# [About this exercise]
Return all of the records below verbatim.

[Records from a data collection]
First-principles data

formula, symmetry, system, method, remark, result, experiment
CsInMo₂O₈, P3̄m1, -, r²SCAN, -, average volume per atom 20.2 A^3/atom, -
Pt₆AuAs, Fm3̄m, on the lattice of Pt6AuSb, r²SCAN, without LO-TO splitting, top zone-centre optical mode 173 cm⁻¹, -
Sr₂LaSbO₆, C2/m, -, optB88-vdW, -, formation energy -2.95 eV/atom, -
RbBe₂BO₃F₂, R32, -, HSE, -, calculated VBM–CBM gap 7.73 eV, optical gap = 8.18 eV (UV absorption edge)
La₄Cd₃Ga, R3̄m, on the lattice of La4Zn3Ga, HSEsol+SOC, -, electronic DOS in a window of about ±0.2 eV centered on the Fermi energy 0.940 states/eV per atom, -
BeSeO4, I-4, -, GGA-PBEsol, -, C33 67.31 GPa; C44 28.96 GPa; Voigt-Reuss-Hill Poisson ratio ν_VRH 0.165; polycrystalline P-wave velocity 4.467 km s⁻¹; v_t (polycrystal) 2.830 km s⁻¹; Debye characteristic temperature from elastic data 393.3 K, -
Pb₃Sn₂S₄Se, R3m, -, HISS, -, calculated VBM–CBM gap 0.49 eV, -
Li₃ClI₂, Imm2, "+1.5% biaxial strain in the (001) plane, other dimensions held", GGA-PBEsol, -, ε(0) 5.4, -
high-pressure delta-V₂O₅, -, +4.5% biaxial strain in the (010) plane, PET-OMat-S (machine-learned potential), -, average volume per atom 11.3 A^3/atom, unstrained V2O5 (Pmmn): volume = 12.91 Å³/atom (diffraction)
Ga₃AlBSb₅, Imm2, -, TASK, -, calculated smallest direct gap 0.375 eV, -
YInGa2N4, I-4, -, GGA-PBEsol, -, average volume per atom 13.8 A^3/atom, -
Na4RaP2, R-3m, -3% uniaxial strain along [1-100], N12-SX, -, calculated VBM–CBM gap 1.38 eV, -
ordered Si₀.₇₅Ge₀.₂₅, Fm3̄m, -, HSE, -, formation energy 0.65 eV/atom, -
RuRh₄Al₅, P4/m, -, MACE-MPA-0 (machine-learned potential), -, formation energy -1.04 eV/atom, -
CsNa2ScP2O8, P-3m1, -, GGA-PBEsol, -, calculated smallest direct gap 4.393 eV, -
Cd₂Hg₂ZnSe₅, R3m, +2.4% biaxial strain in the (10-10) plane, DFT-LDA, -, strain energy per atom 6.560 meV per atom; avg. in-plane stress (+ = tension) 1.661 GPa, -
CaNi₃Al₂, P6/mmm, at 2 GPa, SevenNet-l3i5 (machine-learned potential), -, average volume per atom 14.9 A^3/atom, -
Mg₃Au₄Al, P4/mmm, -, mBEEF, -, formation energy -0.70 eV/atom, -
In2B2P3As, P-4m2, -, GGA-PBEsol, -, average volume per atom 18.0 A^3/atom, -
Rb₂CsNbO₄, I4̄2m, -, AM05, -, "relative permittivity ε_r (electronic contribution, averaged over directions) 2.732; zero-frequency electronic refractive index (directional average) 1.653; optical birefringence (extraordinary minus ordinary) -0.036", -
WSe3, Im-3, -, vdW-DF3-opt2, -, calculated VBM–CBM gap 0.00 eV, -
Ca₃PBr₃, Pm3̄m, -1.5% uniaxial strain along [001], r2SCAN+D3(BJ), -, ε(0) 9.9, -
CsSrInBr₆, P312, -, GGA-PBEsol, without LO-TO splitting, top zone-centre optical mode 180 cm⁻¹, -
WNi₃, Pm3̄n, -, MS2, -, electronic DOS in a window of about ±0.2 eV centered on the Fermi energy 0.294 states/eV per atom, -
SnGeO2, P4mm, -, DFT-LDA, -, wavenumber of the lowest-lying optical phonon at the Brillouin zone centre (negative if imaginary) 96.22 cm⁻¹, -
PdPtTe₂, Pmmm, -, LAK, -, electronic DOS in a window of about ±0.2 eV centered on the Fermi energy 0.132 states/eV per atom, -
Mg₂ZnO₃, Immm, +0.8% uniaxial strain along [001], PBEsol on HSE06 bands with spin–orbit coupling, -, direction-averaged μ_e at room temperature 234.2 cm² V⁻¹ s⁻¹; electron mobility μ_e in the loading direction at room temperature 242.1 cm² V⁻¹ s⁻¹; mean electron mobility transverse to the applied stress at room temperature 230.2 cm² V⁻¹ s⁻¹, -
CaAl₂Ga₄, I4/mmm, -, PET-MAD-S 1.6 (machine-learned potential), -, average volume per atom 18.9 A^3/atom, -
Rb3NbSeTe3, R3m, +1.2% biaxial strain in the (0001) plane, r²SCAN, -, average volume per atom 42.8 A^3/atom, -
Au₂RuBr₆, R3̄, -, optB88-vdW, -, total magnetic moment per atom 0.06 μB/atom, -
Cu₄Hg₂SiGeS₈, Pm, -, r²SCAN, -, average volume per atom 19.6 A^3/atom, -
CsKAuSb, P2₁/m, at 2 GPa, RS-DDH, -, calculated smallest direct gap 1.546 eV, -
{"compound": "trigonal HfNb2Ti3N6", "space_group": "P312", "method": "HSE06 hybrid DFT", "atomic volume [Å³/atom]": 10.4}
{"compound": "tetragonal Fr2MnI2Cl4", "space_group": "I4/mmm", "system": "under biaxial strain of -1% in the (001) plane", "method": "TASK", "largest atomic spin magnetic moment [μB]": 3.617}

# [Solution to this exercise]
First-principles data

formula, symmetry, system, method, remark, result, experiment
CsInMo₂O₈, P3̄m1, -, r²SCAN, -, average volume per atom 20.2 A^3/atom, -
Pt₆AuAs, Fm3̄m, on the lattice of Pt6AuSb, r²SCAN, without LO-TO splitting, top zone-centre optical mode 173 cm⁻¹, -
Sr₂LaSbO₆, C2/m, -, optB88-vdW, -, formation energy -2.95 eV/atom, -
RbBe₂BO₃F₂, R32, -, HSE, -, calculated VBM–CBM gap 7.73 eV, optical gap = 8.18 eV (UV absorption edge)
La₄Cd₃Ga, R3̄m, on the lattice of La4Zn3Ga, HSEsol+SOC, -, electronic DOS in a window of about ±0.2 eV centered on the Fermi energy 0.940 states/eV per atom, -
BeSeO4, I-4, -, GGA-PBEsol, -, C33 67.31 GPa; C44 28.96 GPa; Voigt-Reuss-Hill Poisson ratio ν_VRH 0.165; polycrystalline P-wave velocity 4.467 km s⁻¹; v_t (polycrystal) 2.830 km s⁻¹; Debye characteristic temperature from elastic data 393.3 K, -
Pb₃Sn₂S₄Se, R3m, -, HISS, -, calculated VBM–CBM gap 0.49 eV, -
Li₃ClI₂, Imm2, "+1.5% biaxial strain in the (001) plane, other dimensions held", GGA-PBEsol, -, ε(0) 5.4, -
high-pressure delta-V₂O₅, -, +4.5% biaxial strain in the (010) plane, PET-OMat-S (machine-learned potential), -, average volume per atom 11.3 A^3/atom, unstrained V2O5 (Pmmn): volume = 12.91 Å³/atom (diffraction)
Ga₃AlBSb₅, Imm2, -, TASK, -, calculated smallest direct gap 0.375 eV, -
YInGa2N4, I-4, -, GGA-PBEsol, -, average volume per atom 13.8 A^3/atom, -
Na4RaP2, R-3m, -3% uniaxial strain along [1-100], N12-SX, -, calculated VBM–CBM gap 1.38 eV, -
ordered Si₀.₇₅Ge₀.₂₅, Fm3̄m, -, HSE, -, formation energy 0.65 eV/atom, -
RuRh₄Al₅, P4/m, -, MACE-MPA-0 (machine-learned potential), -, formation energy -1.04 eV/atom, -
CsNa2ScP2O8, P-3m1, -, GGA-PBEsol, -, calculated smallest direct gap 4.393 eV, -
Cd₂Hg₂ZnSe₅, R3m, +2.4% biaxial strain in the (10-10) plane, DFT-LDA, -, strain energy per atom 6.560 meV per atom; avg. in-plane stress (+ = tension) 1.661 GPa, -
CaNi₃Al₂, P6/mmm, at 2 GPa, SevenNet-l3i5 (machine-learned potential), -, average volume per atom 14.9 A^3/atom, -
Mg₃Au₄Al, P4/mmm, -, mBEEF, -, formation energy -0.70 eV/atom, -
In2B2P3As, P-4m2, -, GGA-PBEsol, -, average volume per atom 18.0 A^3/atom, -
Rb₂CsNbO₄, I4̄2m, -, AM05, -, "relative permittivity ε_r (electronic contribution, averaged over directions) 2.732; zero-frequency electronic refractive index (directional average) 1.653; optical birefringence (extraordinary minus ordinary) -0.036", -
WSe3, Im-3, -, vdW-DF3-opt2, -, calculated VBM–CBM gap 0.00 eV, -
Ca₃PBr₃, Pm3̄m, -1.5% uniaxial strain along [001], r2SCAN+D3(BJ), -, ε(0) 9.9, -
CsSrInBr₆, P312, -, GGA-PBEsol, without LO-TO splitting, top zone-centre optical mode 180 cm⁻¹, -
WNi₃, Pm3̄n, -, MS2, -, electronic DOS in a window of about ±0.2 eV centered on the Fermi energy 0.294 states/eV per atom, -
SnGeO2, P4mm, -, DFT-LDA, -, wavenumber of the lowest-lying optical phonon at the Brillouin zone centre (negative if imaginary) 96.22 cm⁻¹, -
PdPtTe₂, Pmmm, -, LAK, -, electronic DOS in a window of about ±0.2 eV centered on the Fermi energy 0.132 states/eV per atom, -
Mg₂ZnO₃, Immm, +0.8% uniaxial strain along [001], PBEsol on HSE06 bands with spin–orbit coupling, -, direction-averaged μ_e at room temperature 234.2 cm² V⁻¹ s⁻¹; electron mobility μ_e in the loading direction at room temperature 242.1 cm² V⁻¹ s⁻¹; mean electron mobility transverse to the applied stress at room temperature 230.2 cm² V⁻¹ s⁻¹, -
CaAl₂Ga₄, I4/mmm, -, PET-MAD-S 1.6 (machine-learned potential), -, average volume per atom 18.9 A^3/atom, -
Rb3NbSeTe3, R3m, +1.2% biaxial strain in the (0001) plane, r²SCAN, -, average volume per atom 42.8 A^3/atom, -
Au₂RuBr₆, R3̄, -, optB88-vdW, -, total magnetic moment per atom 0.06 μB/atom, -
Cu₄Hg₂SiGeS₈, Pm, -, r²SCAN, -, average volume per atom 19.6 A^3/atom, -
CsKAuSb, P2₁/m, at 2 GPa, RS-DDH, -, calculated smallest direct gap 1.546 eV, -
{"compound": "trigonal HfNb2Ti3N6", "space_group": "P312", "method": "HSE06 hybrid DFT", "atomic volume [Å³/atom]": 10.4}
{"compound": "tetragonal Fr2MnI2Cl4", "space_group": "I4/mmm", "system": "under biaxial strain of -1% in the (001) plane", "method": "TASK", "largest atomic spin magnetic moment [μB]": 3.617}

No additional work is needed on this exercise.